**WHAT YOU WILL DO:** Which works does the passage on railway and planning literature describe as outstanding examples? List each by author and year or years.

**SOURCE EXTRACT:**
[Start of Attachment]
A literature review carried out at the start of the research in the early 1990s revealed a great deal of material that dealt with the post-war history of the railway system, with Allen (1966) and Gourvish (1986 (and later 2002)) as outstanding examples, and land-use planning, with Cherry (1974) and Hall (1989a) as outstanding examples. However, there were few publications which focused on relationships between planning and transport, with Tetlow and Goss (1965) as significant, and very few which looked specifically at contemporary relationships between the railways and urban development, as Kellett (1979) did with regard to the Victorian period. Only Hall has researched the latter consistently over the post-war period, and that was often as part of more broadly based research into strategic planning and decentralisation, largely focused on the South East (Hall 1971; Hall et al. 1973a and b; Hall 1988; Hall 1989b), with only one significant publication which looked at railways and land development in provincial cities (Hall and Hass-Klau 1985).
There has been a fairly continuous stream of literature concerned with the economic impacts of new urban transit systems. This is dominated by North American publications (as reviewed in Cervero and Landis 1995, and Giuliano 1995) and is not directly relevant to the UK situation. However, one strand of it was concerned with using land-use change as evidence of property impacts and for considering its impacts on transport behaviour. For example, Heenan (1968) highlighted the concentration of high-rise apartments and office developments within a five-minute walk of stations on Toronto’s Yonge Street subway. The importance of policy and institutional contexts was emphasised by Knight and Trygg, who pointed out that:
… the achievement of major land use ‘impacts’ around transit stations must require the concerted action of other powerful forces in addition to transit-induced accessibility increases (1977, 233).
However, even British publications in this area, as reviewed in Grieco (1994), were not specifically focused on the role of town planning. The absence of a strong thread in the literature with regard to the relationships between British town planning and management of the nationalised railway meant that the rationale for the book came into view: an historical overview of the relationship between urban development and the railway network, with a focus on evaluation of the impact on this of the planning system created by the 1947 Town and County Planning Act.
[End of Attachment]
**SUPPLIED INFORMATION:**
[Start of Attachment]
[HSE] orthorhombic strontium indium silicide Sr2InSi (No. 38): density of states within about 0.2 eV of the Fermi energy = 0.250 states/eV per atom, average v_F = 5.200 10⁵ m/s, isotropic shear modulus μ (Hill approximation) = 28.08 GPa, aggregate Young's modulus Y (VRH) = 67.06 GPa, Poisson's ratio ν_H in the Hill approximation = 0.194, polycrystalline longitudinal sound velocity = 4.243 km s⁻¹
[End of Attachment]
[Start of Attachment]
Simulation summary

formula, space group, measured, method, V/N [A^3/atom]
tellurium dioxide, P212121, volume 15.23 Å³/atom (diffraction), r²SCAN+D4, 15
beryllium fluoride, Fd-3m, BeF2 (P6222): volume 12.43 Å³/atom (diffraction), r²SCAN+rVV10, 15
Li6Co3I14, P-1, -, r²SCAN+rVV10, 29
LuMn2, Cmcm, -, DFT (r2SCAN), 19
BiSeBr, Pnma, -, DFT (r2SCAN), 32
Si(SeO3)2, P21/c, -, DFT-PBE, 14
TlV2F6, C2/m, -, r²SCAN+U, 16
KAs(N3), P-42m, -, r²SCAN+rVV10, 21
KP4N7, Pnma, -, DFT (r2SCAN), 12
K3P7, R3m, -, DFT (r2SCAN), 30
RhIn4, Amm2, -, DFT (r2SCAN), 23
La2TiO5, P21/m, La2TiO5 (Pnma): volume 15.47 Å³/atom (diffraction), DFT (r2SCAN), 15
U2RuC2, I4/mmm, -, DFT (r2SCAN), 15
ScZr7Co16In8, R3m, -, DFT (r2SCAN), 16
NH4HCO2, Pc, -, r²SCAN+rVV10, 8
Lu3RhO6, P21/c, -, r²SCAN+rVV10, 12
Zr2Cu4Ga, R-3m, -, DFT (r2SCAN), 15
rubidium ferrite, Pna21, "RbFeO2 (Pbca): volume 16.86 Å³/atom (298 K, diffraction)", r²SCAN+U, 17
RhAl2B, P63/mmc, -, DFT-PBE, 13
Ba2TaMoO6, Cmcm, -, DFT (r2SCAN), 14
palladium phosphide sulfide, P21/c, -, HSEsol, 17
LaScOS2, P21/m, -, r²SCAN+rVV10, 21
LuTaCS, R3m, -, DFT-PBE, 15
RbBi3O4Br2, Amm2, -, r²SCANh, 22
[End of Attachment]
**TASK ANSWER:**
- Allen (1966)
- Gourvish (1986 and later 2002)
- Cherry (1974)
- Hall (1989a)